There is a mystique to Jeju Island that is both alluring and mysterious. It can be sensed in every gentle breeze, every waterfall and every piece of mountainous terrain. Jeju natives understand the island’s charm to be none other than the workings of the 18,000 gods who toil on a daily basis to bring order and balance to the land.

According to Jeju locals, the gods reside virtually everywhere and each god plays a different role in maintaining harmony. There is an earth god, a kitchen god, a sun god, a storage god - in fact for every object in existence, there is a god to watch over it. To disrupt this spiritual flow would cause great disapproval in the spiritual world, and hence, result in bad luck.

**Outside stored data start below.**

Within r2SCAN meta-GGA, Na3Y3ZrS8 [R-3m] is found to have a principal EFG component Vzz at the Zr site of 0.82 ×10²¹ V/m², a η of the EFG at Zr of 0.00, a magnitude of the Zr quadrupole coupling constant of 3.47 MHz and a highest ν_NQR(Zr) of 1.04 MHz.
Within HSE06 hybrid DFT, Na2LiInBr4 [No. 63] is found to have a calculated bandgap energy of 4.22 eV.
Within r2SCAN+rVV10, Ta2BSe2 [No. 166] (remark: metallic, and in good metals electrons carry most of the heat) is found to have a bulk modulus divided by modulus of rigidity of 1.56, a longitudinal elastic wave velocity (vl) of 3.55 km/s, a shear wave velocity of 2.09 km/s, a Debye velocity of 2.32 km/s, a T_Debye of 264 K and a minimum lattice thermal conductivity κ_min of 0.63 W/m·K.
SrVSi2O6 [No. 15] was studied in HSE06 hybrid DFT, where its calculated bandgap energy equals 3.48 eV.
Within r2SCAN meta-GGA, TiMnC [No. 189] is found to have a mean atomic volume of 9.6 Å3/atom.
Li3At2Cl [No. 44] was studied in r2SCAN+rVV10, where its Li–Cl nearest-neighbor distance equals 2.35 Å and its Li–At nearest-neighbor distance equals 2.82 Å.
Tl2CuRhF6 [Fm-3m] was studied in r2SCAN meta-GGA, where its n(Rh 4d) per atom summed over filled states equals 7.3, its normalized first moment of the occupied Rh 4d projected density of states about the VBM equals -2.39 eV, its n(F 2p) per atom summed over filled states equals 5.6 and its normalized first moment of the occupied F 2p projected density of states about the VBM equals -5.47 eV.
Within r2SCAN+rVV10, KNpCl6 [No. 163] is found to have a magnitude of ms(Np) with SOC of 1.92 Bohr magnetons.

First-principles data

When the Cu₂FeSiSe₄(1 1 0) surface (space group I4̄2m, No. 121) (FeSiSe₂ termination above Se, from the bulk band edges) is calculated with r2SCAN, the E_vac − E_CBM is 4.6 eV. When the IrSbP(0 0 1) surface (space group P2₁/c, No. 14) (Sb termination above P, from the bulk band edges) is calculated with r2SCAN, the E_vac − E_CBM is 4.0 eV. When the CsVF₄(1 0 1̄) surface (space group P2/c, No. 13) (Cs₂F₂ termination above 3 F, from the bulk band edges) is calculated with r²SCAN+U, the E_vac − E_CBM is 2.0 eV. We ran r2SCAN on the Ba₃Ga₁₀GeO₂₀(1 1 0) surface (space group C2/m, No. 12) (O termination above BaGa₂O₂, from the bulk band edges) and found that its E_vac − E_CBM is 2.6 eV. When the Sr₃V₂H₂O₅(1 0 1) surface (space group Immm, No. 71) (a half layer of Sr termination above H, Sr and O, from the bulk band edges) is calculated with HSE06, the E_vac − E_CBM is 0.3 eV. When the (0001) surface of alpha-AlF3 (space group R-3c) (ending in half a plane of F over Al, from the bulk band edges) is calculated with r2SCAN, the E_vac − E_CBM is 4.1 eV. When the (100) surface of ZnB2O4 (space group C2/c) (ending in B over 2 O, from the bulk band edges) is calculated with r2SCAN, the E_vac − E_CBM is 1.8 eV. We ran r2SCAN on the Ba₂GdNbO₆ double perovskite(0 0 1) surface (space group I4/m, No. 87) (O termination above 2 Ba, from the bulk band edges) and found that its E_vac − E_CBM is 0.6 eV.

As a shamanistic society, Jeju has developed one tradition that residents believe allows them the liberty to move houses or renovate their homes without disrupting the gods’ work. This is what is known as the moving season, referred to in the local dialect as Shingugan, and it occurs during the only time of the year at which the gods are away from their duties.

In the solar calendar, Ipchun, which commonly falls on Feb. 4, marks the onset of spring. From five days after the previous seasonal division, which falls on Jan. 20 and is called Daehan for the “coldest weather,” until three days before Ipchun, the Great Jade Emperor summons all 18,000 gods from the island to report about the past year. The emperor also chooses a new set of gods to work on earth, replacing the old with the new. This is the meaning of Shingugan (“the period of old and new”), and it is only during this period while the gods are absent that Jeju Islanders can start afresh.

Jeju residents who do not follow this moving tradition are susceptible to sickness, fire and other forms of ill-fortune, said Kang Bong Chul, a Jeju City Hall official. However, if moving during this time proves to be impossible, Jeju Islanders are supposed to move the cooking cauldron at the very least, because appeasing the god or goddess of the kitchen holds the highest priority when moving. The cauldron is the symbol of life’s fundamentals, of richness and of fire for the people of Jeju, hence making it the item of utmost importance within the household.

During Shingugan, the Jeju government tries to alleviate the troubles of the moving season by allocating a specific place on the island at which unwanted furniture and clothes can be taken and redeemed by others for possible use.

To this day, there are few residents of Jeju Island who break with this ancient custom. Even the younger people who are raised on the island, as they age and get homes of their own, still adhere to the Shingugan tradition.